AIM OF THE TASK: From the listing below, output only the lines starting at the line that has "splitting | 459 |" and ending at the line that has "splitting | 477 |", exactly as they appear, ends included.

RECORDS PROVIDED:
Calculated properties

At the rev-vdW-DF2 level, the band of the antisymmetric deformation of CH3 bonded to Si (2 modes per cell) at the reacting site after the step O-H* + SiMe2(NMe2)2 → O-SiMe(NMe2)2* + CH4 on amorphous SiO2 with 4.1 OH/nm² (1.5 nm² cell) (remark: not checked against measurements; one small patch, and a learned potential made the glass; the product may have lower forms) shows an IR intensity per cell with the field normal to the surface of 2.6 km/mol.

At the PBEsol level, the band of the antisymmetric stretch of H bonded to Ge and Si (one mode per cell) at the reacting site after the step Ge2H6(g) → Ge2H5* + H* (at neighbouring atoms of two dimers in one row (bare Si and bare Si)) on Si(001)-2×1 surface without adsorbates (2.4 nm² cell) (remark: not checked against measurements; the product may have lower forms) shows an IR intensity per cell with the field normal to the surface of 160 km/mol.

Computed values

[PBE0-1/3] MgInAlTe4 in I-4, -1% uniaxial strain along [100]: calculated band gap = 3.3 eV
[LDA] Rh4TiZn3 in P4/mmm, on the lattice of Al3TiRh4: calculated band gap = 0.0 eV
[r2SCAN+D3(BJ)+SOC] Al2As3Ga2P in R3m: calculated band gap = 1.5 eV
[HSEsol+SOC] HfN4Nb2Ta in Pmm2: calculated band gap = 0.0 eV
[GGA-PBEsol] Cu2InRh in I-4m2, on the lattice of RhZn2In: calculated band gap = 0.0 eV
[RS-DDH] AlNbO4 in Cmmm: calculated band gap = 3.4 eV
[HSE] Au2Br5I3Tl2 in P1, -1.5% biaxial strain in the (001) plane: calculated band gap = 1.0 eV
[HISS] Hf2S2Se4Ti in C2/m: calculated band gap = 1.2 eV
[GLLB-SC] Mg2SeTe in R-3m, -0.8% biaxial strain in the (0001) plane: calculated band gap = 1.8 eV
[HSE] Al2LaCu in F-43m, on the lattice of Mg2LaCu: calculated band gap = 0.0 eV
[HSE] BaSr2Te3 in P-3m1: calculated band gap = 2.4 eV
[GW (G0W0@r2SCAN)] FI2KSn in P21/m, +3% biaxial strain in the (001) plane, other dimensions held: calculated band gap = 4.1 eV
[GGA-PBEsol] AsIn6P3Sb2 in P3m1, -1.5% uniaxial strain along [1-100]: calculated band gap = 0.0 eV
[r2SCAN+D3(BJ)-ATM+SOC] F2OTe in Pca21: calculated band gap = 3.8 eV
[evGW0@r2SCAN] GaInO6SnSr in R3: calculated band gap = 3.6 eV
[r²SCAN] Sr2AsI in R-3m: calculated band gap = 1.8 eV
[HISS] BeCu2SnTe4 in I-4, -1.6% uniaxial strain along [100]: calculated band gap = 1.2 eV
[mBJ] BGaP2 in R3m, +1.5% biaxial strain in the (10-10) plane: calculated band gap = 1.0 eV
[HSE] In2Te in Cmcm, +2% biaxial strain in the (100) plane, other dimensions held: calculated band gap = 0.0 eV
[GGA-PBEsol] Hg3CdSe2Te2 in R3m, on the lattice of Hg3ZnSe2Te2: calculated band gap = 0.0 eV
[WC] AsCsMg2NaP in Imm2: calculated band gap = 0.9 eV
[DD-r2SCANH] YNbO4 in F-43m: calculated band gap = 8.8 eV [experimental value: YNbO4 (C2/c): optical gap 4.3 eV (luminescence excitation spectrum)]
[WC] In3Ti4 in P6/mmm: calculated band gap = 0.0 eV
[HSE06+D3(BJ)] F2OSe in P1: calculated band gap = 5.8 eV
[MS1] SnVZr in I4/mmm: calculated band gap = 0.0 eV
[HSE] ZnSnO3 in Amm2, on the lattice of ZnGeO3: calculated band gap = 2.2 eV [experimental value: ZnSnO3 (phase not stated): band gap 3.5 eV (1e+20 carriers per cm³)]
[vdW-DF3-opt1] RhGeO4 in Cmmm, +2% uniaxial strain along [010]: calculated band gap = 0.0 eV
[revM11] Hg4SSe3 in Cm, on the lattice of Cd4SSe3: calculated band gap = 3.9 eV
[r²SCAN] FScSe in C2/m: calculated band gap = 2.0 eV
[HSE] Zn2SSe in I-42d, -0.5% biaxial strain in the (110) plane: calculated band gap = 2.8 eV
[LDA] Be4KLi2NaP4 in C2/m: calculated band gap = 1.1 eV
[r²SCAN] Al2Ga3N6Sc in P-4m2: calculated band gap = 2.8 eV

...

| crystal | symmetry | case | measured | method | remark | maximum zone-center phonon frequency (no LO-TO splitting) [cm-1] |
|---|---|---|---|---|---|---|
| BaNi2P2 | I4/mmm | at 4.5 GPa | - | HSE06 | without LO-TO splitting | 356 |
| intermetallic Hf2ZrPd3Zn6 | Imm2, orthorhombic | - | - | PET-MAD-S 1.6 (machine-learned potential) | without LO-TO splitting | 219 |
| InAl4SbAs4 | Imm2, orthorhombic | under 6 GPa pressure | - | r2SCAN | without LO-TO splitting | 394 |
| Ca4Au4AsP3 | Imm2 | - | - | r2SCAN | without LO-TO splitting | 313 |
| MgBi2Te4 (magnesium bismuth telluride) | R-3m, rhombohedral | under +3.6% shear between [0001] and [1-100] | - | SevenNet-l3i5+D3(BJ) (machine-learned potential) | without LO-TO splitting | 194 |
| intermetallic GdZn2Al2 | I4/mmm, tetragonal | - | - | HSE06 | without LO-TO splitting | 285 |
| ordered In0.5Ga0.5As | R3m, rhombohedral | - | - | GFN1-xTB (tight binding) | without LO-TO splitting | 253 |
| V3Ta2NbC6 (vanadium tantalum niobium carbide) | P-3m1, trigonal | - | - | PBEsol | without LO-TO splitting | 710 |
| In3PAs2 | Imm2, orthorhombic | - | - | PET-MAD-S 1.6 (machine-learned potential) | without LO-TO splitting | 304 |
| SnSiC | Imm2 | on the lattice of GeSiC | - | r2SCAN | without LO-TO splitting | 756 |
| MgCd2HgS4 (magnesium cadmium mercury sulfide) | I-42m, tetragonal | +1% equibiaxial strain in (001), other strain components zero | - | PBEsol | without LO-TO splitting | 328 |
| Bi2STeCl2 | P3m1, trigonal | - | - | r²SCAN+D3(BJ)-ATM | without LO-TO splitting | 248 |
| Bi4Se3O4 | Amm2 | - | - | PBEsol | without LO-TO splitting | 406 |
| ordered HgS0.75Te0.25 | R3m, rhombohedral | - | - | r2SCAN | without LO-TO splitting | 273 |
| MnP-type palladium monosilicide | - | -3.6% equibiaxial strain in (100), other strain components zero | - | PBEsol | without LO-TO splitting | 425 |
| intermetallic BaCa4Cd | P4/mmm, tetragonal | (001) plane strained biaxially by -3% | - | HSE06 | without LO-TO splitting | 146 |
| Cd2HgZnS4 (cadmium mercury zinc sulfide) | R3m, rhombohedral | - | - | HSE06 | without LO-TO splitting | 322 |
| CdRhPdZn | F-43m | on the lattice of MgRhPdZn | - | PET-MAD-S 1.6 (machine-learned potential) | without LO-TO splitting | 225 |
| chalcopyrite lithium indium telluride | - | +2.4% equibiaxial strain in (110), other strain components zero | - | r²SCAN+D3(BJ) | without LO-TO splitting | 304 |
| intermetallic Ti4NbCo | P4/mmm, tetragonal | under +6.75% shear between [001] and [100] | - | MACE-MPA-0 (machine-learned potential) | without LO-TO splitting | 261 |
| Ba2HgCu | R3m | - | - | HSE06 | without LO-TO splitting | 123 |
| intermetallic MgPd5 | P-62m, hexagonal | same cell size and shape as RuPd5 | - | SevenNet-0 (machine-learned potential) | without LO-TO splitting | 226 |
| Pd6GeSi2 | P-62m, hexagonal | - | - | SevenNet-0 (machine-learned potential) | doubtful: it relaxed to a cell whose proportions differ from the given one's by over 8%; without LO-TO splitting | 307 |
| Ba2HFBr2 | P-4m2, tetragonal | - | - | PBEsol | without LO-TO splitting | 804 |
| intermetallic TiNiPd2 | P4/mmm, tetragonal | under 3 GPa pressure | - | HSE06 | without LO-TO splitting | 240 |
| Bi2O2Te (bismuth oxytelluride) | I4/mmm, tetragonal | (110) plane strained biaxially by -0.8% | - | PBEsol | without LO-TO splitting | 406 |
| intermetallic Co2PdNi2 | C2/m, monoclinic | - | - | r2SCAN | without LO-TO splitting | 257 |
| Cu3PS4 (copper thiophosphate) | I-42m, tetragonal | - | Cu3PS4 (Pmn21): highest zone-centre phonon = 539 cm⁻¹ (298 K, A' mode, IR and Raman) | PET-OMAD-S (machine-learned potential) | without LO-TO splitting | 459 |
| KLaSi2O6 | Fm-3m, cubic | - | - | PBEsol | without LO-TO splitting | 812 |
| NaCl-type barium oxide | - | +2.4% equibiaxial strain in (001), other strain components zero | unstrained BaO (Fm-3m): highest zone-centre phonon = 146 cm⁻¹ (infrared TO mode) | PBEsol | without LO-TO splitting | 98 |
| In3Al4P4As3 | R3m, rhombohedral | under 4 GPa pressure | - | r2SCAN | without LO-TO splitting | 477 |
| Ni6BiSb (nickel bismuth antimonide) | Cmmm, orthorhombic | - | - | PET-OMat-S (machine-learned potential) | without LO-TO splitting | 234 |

RESPONSE TO THE TASK:
| Cu3PS4 (copper thiophosphate) | I-42m, tetragonal | - | Cu3PS4 (Pmn21): highest zone-centre phonon = 539 cm⁻¹ (298 K, A' mode, IR and Raman) | PET-OMAD-S (machine-learned potential) | without LO-TO splitting | 459 |
| KLaSi2O6 | Fm-3m, cubic | - | - | PBEsol | without LO-TO splitting | 812 |
| NaCl-type barium oxide | - | +2.4% equibiaxial strain in (001), other strain components zero | unstrained BaO (Fm-3m): highest zone-centre phonon = 146 cm⁻¹ (infrared TO mode) | PBEsol | without LO-TO splitting | 98 |
| In3Al4P4As3 | R3m, rhombohedral | under 4 GPa pressure | - | r2SCAN | without LO-TO splitting | 477 |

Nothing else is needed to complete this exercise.